A currency exchange counter at a subway station in Shanghai. The yuan closed at 6.1781 to the dollar on Monday, down 285 basis points from Friday. Provided to China Daily

The yuan eased against the US dollar in the first trading day after China doubled the currency's daily trading band to 2 percent - a move intended to increase volatility and break one-way appreciation.

The yuan closed at 6.1781 to the dollar on Monday, down 285 basis points from Friday.

The currency weakened even though the People's Bank of China set the daily reference rate 25 bps higher at 6.1321.

Economists said that Monday's movement reflects growing market uncertainty about the yuan's direction after a decade of almost unbroken appreciation, which was just what the central bank intended.

Over the weekend, the PBOC widened the yuan's trading band for the third time since 2007. The band was widened to 1 percent from 0.5 percent in April 2012. Before that, it was widened to 0.5 percent from 0.3 percent in May 2007.

The PBOC also said in its announcement that the spread between selling and buying rates offered by foreign exchange-designated banks can't exceed 3 percent of the central parity rate, instead of 2 percent, adding further flexibility to the market.

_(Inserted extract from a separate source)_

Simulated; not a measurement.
{"series": "HCOOH* → CHOH* + O* on Rh(111)", "what_changes": "the layer that covers the face", "about": "These values are gathered from the members' own records, and the series may have further members that aren't given here. A pair of members is compared in the methods that have both. The methods disagree on it if two put it in opposite orders, each by more than any stated margin, and it's otherwise too close to tell if one is within that margin. Signs are counted likewise. A percentage is null where the mean size is within the margin. Agreement between methods doesn't show that they're right.", "quantities": [{"quantity": "the top above the free molecule, in eV", "methods_and_checks": ["Plane-wave PAW DFT. rev-vdW-DF2 made the structures and vibrations, from starts that learned potentials proposed, and r²SCAN+rVV10, optB88-vdW and RPBE are single points on those structures. optB88-vdW is close kin to rev-vdW-DF2, so their agreement shows little. RPBE has no dispersion, so it binds large fragments too weakly, to the slab and to each other. A star marks what is adsorbed. Energies are electronic, with no zero-point energy unless they say so. PET-MAD ran with D3 dispersion. A covered cell keeps its whole layer, and no barrier to getting through that is counted. Against 15 barriers of small molecules on Ru, Rh, Ir and NiAl, derived from measurements (three are those of functionals that match molecular beams, one of them RPBE), the mean absolute error was 0.41 eV (46% of the mean size) in rev-vdW-DF2, 0.50 (55%) in r²SCAN+rVV10, 0.35 (39%) in optB88-vdW and 0.16 (18%) in RPBE. On average rev-vdW-DF2 put the 7 from the gas 0.56 eV (77%) too low, the 5 splittings on the surface 0.29 eV (31%) too low and the 3 recombinations 0.28 eV (22%) too high. In rev-vdW-DF2, 29 differences between them of over 0.2 eV (0.87 on average) were 58% off, and 86% had the right sign. So rev-vdW-DF2 missed our pass mark (0.2 eV and 25%, with differences under 50% off and 85% right in sign). RPBE met it. Trends between faces are barely tested. No measured case had a halogen, a precursor or a large ligand, or was on Mo or a silicide. That check is of clean faces. Among spectators only two values were checked, water's binding among O on Ru and CO's barrier to burning among O on Rh (with 0.44 of a layer, against the measured 0.5), and the mean absolute error was 0.18 eV (20% of the mean size) in rev-vdW-DF2, 0.33 (37%) in r²SCAN+rVV10, 0.18 (21%) in optB88-vdW and 0.27 (30%) in RPBE. These are too few for a pass."], "members": [{"member": "none", "rev-vdW-DF2": 0.29, "r²SCAN+rVV10": 0.11, "optB88-vdW": 0.27, "RPBE": 1.21}, {"member": "CH2CHCH2*, 3 in the cell, or 3.0 a nm²", "note": "Its own record lists doubts.", "rev-vdW-DF2": 0.31, "r²SCAN+rVV10": 0.1, "optB88-vdW": 0.27, "RPBE": 1.59}, {"member": "CO*, 6 in the cell, or 6.0 a nm²", "rev-vdW-DF2": 0.33, "r²SCAN+rVV10": 0.13, "optB88-vdW": 0.28, "RPBE": 1.4}, {"member": "Cl*, 6 in the cell, or 6.0 a nm²", "note": "Its own record lists doubts.", "rev-vdW-DF2": 0.88, "r²SCAN+rVV10": 0.78, "optB88-vdW": 0.78, "RPBE": 1.9}, {"member": "CO*, 10 in the cell, or 9.9 a nm²", "note": "Its own record lists doubts.", "rev-vdW-DF2": 1.09, "r²SCAN+rVV10": 0.84, "optB88-vdW": 1.05, "RPBE": 2.62}], "agreement": {"margin": 0.05, "all methods but RPBE": {"on_each_member's_sign": {"agree": 5, "disagree": 0}, "on_each_pair's_order": {"agree": 7, "disagree": 0, "too_close_to_tell": 3}}, "all methods": {"on_each_member's_sign": {"agree": 5, "disagree": 0}, "on_each_pair's_order": {"agree": 7, "disagree": 0, "too_close_to_tell": 3}}, "r²SCAN+rVV10 against rev-vdW-DF2": {"on_each_member's_sign": {"agree": 5, "disagree": 0}, "on_each_pair's_order": {"agree": 7, "disagree": 0, "too_close_to_tell": 3}, "mean_difference": -0.188, "mean_absolute_difference_as_percent_of_the_mean_size": 32.4, "mean_absolute_difference_in_changes_between_members_as_percent_of_their_mean_size": 15.2}, "optB88-vdW against rev-vdW-DF2": {"on_each_member's_sign": {"agree": 5, "disagree": 0}, "on_each_pair's_order": {"agree": 7, "disagree": 0, "too_close_to_tell": 3}, "mean_difference": -0.05, "mean_absolute_difference_as_percent_of_the_mean_size": 8.6, "mean_absolute_difference_in_changes_between_members_as_percent_of_their_mean_size": 7.8}, "RPBE against rev-vdW-DF2": {"on_each_member's_sign": {"agree": 5, "disagree": 0}, "on_each_pair's_order": {"agree": 7, "disagree": 0, "too_close_to_tell": 3}, "mean_difference": 1.16, "mean_absolute_difference_as_percent_of_the_mean_size": 200.7, "mean_absolute_difference_in_changes_between_members_as_percent_of_their_mean_size": 68.2}}}]}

Between mid-February and the PBOC's move, the yuan slid more than 1.5 percent against the dollar - the result of heavy intervention by the PBOC, which had become concerned about speculators with significant long yuan positions.

Those speculative moves were adding liquidity just as the government was trying to deleverage the economy to pave the way for structural reforms.

"The authorities are trying to increase uncertainty around the yuan outlook," wrote Standard Chartered Plc in a research note.

Liu Ligang, chief China economist with the Australia and New Zealand Banking Group Ltd, wrote in a report that the latest band widening could further weaken the currency in the short term.

But Liu said that the depreciation will be short-lived if there's no fundamental change in the one-way capital inflows, especially when China still has a very sizable current account surplus.

UBS AG said in a report on Monday that the yuan is near equilibrium and the widening won't guide it in a new direction. The bank maintained its forecast that the yuan will hover around 6.1 to the dollar this year.

"We expect two-way fluctuation to intensify after the widening. 'Hot money' inflows will likely wane, and companies and banks will more effectively manage foreign exchange risks, but we don't think that that will directly affect trade and economic growth," said UBS.

Mitul Kotecha, a Hong Kong-based managing director with Credit Agricole CIB, wrote that appreciation pressure on the yuan will return on a likely resumption of capital inflows, and a move back to about 6.00 by end-2014 remains "in the cards".

In the near term, he wrote, it seems unlikely that the authorities will intervene as aggressively to weaken the yuan as they did in recent weeks, with a breach of 6.15 likely to prove short-lived.